AIM OF THE EXERCISE: According to the abstract on square anchor plates in sand, which yield criterion is used in the elasto-plastic model of the soil? Please answer in a few words.

TEXT EXCERPT:
......

Three-dimensional numerical and analytical study of horizontal group of square anchor plates in sand

Abstract

In this paper, numerical and analytical methods are used to evaluate the ultimate pullout capacity of a group of square anchor plates in row or square configurations, installed horizontally in dense sand. The elasto-plastic numerical study of square anchor plates is carried out using three-dimensional finite element analysis. The soil is modeled by an elasto-plastic model with a Mohr–Coulomb yield criterion. An analytical method based on a simplified three-dimensional failure mechanism is developed in this study. The interference effect is evaluated by group efficiency η, defined as the ratio of the ultimate pullout capacity of group of N anchor plates to that of a single isolated plate multiplied by number of plates. The variation of the group efficiency η was computed with respect to change in the spacing between plates. Results of the analyses show that the spacing between the plates, the internal friction angle of soil and the installation depth are the most important parameters influencing the group efficiency. New equations are developed in this study to evaluate the group efficiency of square anchor plates embedded horizontally in sand at shallow depth (H = 4B). The results obtained by numerical and analytical solutions are in excellent agreement.

......

DATA BLOCK:
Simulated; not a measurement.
{"formula": "BaCaAg2Au2", "space_group": "P-3m1", "property": "optical response and colour of a metal", "method": {"name": "r²SCAN", "program": "dft", "known_error": "In our tests on 21 metals, its reflectance near 633 nm missed the measured one by 4 percentage points in the median, but by 19 to 28 in copper, TiN and AuAl₂, and in an earlier test by 38 in VN."}, "notes": ["The spectrum is that of independent particles, without local fields or spin–orbit coupling. The free electrons' damping isn't calculated, but taken as 0.1 eV. The transitions between bands are smeared by 0.1 eV, and their lifetimes, which would smooth peaks and dips, are left out.", "A reflectance is a flat surface's at normal incidence, and the colour is that of its mirror reflection in daylight. They and ε are means over polarisations. The film is free-standing and has that mean ε, and the sunlight is AM1.5G. The sphere is far smaller than the wavelength, and a value for a range is a mean over photon energy.", "r²SCAN puts the filled d bands of Ag and Au too high, so any transitions from them begin too low, in a true metal by some tenths of an eV.", "The lowest plasmon is taken as the first energy at which ε₁ rises through zero with an ε₂ under 2, or under 5 if that zero is sharp. The strongest peak of energy loss can lie far higher. Over 8 eV ε₁ often grazes zero, so the plasmon can be many eV wide, and another zero could have counted. Its energy hasn't been tested against measurement."], "structure": {"cell": {"a": 4.781, "c": 7.802}, "sites": [["Ba", "1a", 0, 0, 0], ["Ca", "1b", 0, 0, 0.5], ["Ag", "2d", "1/3", "2/3", 0.3017], ["Au", "2d", "1/3", "2/3", 0.7081]], "relaxed_in": "r²SCAN", "starting_structure": "a calculated one from the Alexandria database"}, "values": {"unscreened_plasma_energy_of_free_electrons_eV": 4.19, "least_unscreened_plasma_energy_over_polarisations_eV": 2.91, "polarisation_of_plasmon_and_onset": "across c", "lowest_plasmon_eV": 8.12, "interband_onset_eV": null, "reflectance_percent": {"450 nm": 59, "550 nm": 61, "633 nm": 59, "650 nm": 59}, "permittivity_at_633_nm": {"ε1": -7.6, "ε2": 15}, "interband_ε2": {"0.5 eV": 49, "0.75 eV": 31, "1 eV": 15, "1.25 eV": 13, "1.5 eV": 20, "2 eV": 14, "3 eV": 4.2, "5 eV": 5.0}, "plasmonic_quality_−ε1/ε2_at_633_nm": 0.5, "colour_CIELAB": {"L*": 82, "a*": -3, "b*": 3, "C*": 4}, "sunlight_absorbed_by_an_opaque_piece_percent": 41, "daylight_through_a_10_nm_film_percent": 36, "width_of_hyperbolic_range_eV": 0.0, "absorption_of_a_small_sphere_in_water_um2_per_um3": {"400 to 700 nm": 35, "700 to 1350 nm": 8.1}, "mean_interband_ε2_from_800_to_2500_nm": 23}, "ground_state": {"method": "r²SCAN", "program": "dft", "energy_above_hull_meV_per_atom": 10, "magnetic_order": "none"}, "notes_on_the_results": {"notes": ["The free electrons' plasma energy is 4.19 eV (4.7 across c and 2.9 along c). The plasmon is given for light polarised across c, where the crystal conducts best. That polarisation's ε₁ first rises through zero at 1.35 eV, but with an ε₂ of 18 that is too damped to count as a plasmon. The lowest zero that is sharp, or has little loss, is the plasmon at 8.12 eV.", "Up to 8 eV, the mean ε₂ of the transitions between bands has local peaks of 20 at 1.6 eV, 5.9 at 3.4 eV and 6.0 at 4.4 eV. For light polarised across c, the ε₂ of the transitions between bands is already over 1 at 0.3 eV, the lowest energy that is looked at, so no onset is given. A clear window, in which it stays under 1 just above the plasmon, is looked for only where the plasmon lies under 5 eV.", "At 633 nm, by axis, ε is −13 + 17i across c and 3.1 + 11i along c. Depending on the polarisation, it reflects 69% across c and 40% along c, a contrast of 29 points.", "Between 0.5 and 5 eV, a small sphere of it in water absorbs with its most prominent peak at 2.96 eV, where its cross-section for each volume is 93 μm² per μm³ and ε is −3.3 + 2.5i for the polarisation that absorbs most. The sphere's plasmon needs ε₁ near −3.5 and a small ε₂.", "From 1.48 eV to 3.35 eV, ε₁ is negative for one polarisation and positive for another, and that is the widest of several such stretches. But to count as hyperbolic it has to be larger in size than ε₂ in both, and no such range is 0.05 eV wide. Within that stretch it comes nearest at 2.96 eV, where ε is −3.3 + 2.5i across c and 3.3 + 7.8i along c."]}, "run_times": {"this_property": ["r²SCAN single point with independent-particle optics (6 atoms, 450 k-points, 104 bands, k·p interpolation between the k-points): 71 s on 4 vCPUs (AMD EPYC)."]}}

......

EXPECTED ANSWER: The Mohr–Coulomb yield criterion